Adding to the ambiance and overall enjoyment of the films, is the live piano accompaniment performed by Tom Holmes, actuary by day from Chicago, who has been playing at the event since its inception.

When silent films were originally shown, keyboardists used scripted music, which were applied to all chase sequences, villain appearances, and love scenes, and they would improvise the rest. Holmes, who started playing piano in second grade, and improvising as soon as he was given music to practice that he didn’t like, composes and improvises almost all the music for the films shown at Pleasant Home.

“I watch and decide if it is character- or scene-based and write based on that,” Holmes said. “It’s incredibly rewarding to take inspiration straight from the film. I have a plan and then react to the audience and improvise. If they are still laughing, I will still play funny music. I just run with it.”

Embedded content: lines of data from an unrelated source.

{"compound": "double perovskite Cs2NaScCl6", "space_group": "Fm-3m", "method": "HSE06", "calculated direct gap Eg^dir [eV]": 5.54, "calculated Eg^SOC [eV]": 5.51}
{"compound": "monoclinic Ac1 Be1 Ce1 N3", "space_group": "P2₁/m", "method": "HSE06", "calculated direct gap Eg^dir [eV]": 1.72, "calculated Eg^SOC [eV]": 1.55, "calculated min. direct gap (incl. SOC) [eV]": 1.71}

At the vdW-DF3-opt2 level, ordered Ge0.75Si0.25 [No. 51] (-1.5% (010) biaxial strain) shows a computed VBM–CBM gap of 0.19 eV. At the PBEsol level, ordered HgS0.8Se0.2 [No. 139] shows a frequency of the lowest Γ-point optical mode (negative values denote imaginary frequencies) of 28.79 cm-1. According to PBEsol, Be2ZnHgS4 [No. 111] (+1% (001) biaxial strain) has an ε_s of 10.4. At the PET-OMat-S (machine-learned potential) level, BaCa2Br6 [P-31m] (+2.4% uniaxial strain along [0001]) shows a frequency of the lowest Γ-point optical mode (negative values denote imaginary frequencies) of 28.87 cm-1.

Computed values

Task: estimate the PBE result for Nb2HfCN2 (space group P3m1) (-2% (11-20) biaxial strain).
Answer: density of states within about 0.2 eV of the Fermi energy 0.397 states/eV per atom

Task: estimate the r2SCAN+rVV10 result for Al7Au3Lu (space group R-3c).
Answer: density of states within about 0.4 eV of the Fermi energy 0.178 states/eV per atom

Task: estimate the r2SCAN result for NiPdCoRu (space group Pmmm).
Answer: density of states within about 0.2 eV of the Fermi energy 0.440 states/eV per atom, average electron speed at the Fermi level 4.916 10⁵ m/s, spin polarization P close to the Fermi level -28.85 % and highest spin moment of any atom 2.255 μB

Task: estimate the PBE result for RuGa2 (space group P4/mmm).
Answer: lowest zone-centre optic mode frequency (negative when imaginary) 119.0 cm^-1

Q: What does PBE give for Ti2NbGe6 (space group C222)?
A: The enthalpy of formation is -0.40 eV atom⁻¹.

Experimentally, unstrained GaAs (cubic, F-43m) has an electron mass of 0.067 m_e (300 K).
Q: What does r2SCAN give for 2H-gallium monoarsenide (uniaxial [11-20] strain of -2.25%)?
A: The electron effective mass m* is 0.06 m_0.

Q: What does PBE give for Ta3SbO10 (space group P4mm) (under 6 GPa)?
A: The volume is 18.2 Å3/atom.

Experiment gives SrH2 (Pnma) a = 6.361, b = 3.857, c = 7.303 Å (293 K, diffraction, on the paper's own axes). Experiment gives unstrained SrH2 (distorted PbCl2 type, Pnma) a density of 3.27 g/cm³.
Task: estimate the PBE result for orthorhombic strontium dihydride (-3.6% (001) biaxial strain).
Answer: a-axis length 6.135 angstrom, unit-cell edge length b 3.720 angstrom, c-axis length 7.468 angstrom, density 3.493 g cm⁻³, mean nearest-neighbor separation 2.467 angstrom and d_min(H–first shell) 2.400 angstrom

Laughing along are some of the youngest members of the audience. Four-year-old Alexandra Mendiola is attending for her second year with her dad Eliazar. Tagging along this year are 2-year-old Alexis and mom Melissa Vonhatten. The family splits their time between LaGrange Park and Bloomingdale.

A self-described film buff, Mendiola looked for a venue showing silent movies to attend with Alexandra last summer and finally found a fit in Oak Park.

“It’s great sharing this with her,” he said. “It’s amazing to have the piano accompaniment. She loved it and was laughing and laughing.”

People come from all over to join in the fun — as far as away as California in one instance. The 100 seats often sell out. But locals fill the seats, too. One Oak Park resident surprised Najera after some Chaplin movies were shown from his Mutual Studio days.

“A man came up to me and said he just watched three films he never saw,” she said. “He teaches film at Roosevelt University and has written a book about Charlie Chaplin.”

Now Larry Howe introduces the Charlie Chaplin films whenever he’s available. Although not available on the first Friday this month, Chaplin did make an appearance — as the carouser trying to climb his own stairs at 1 a.m.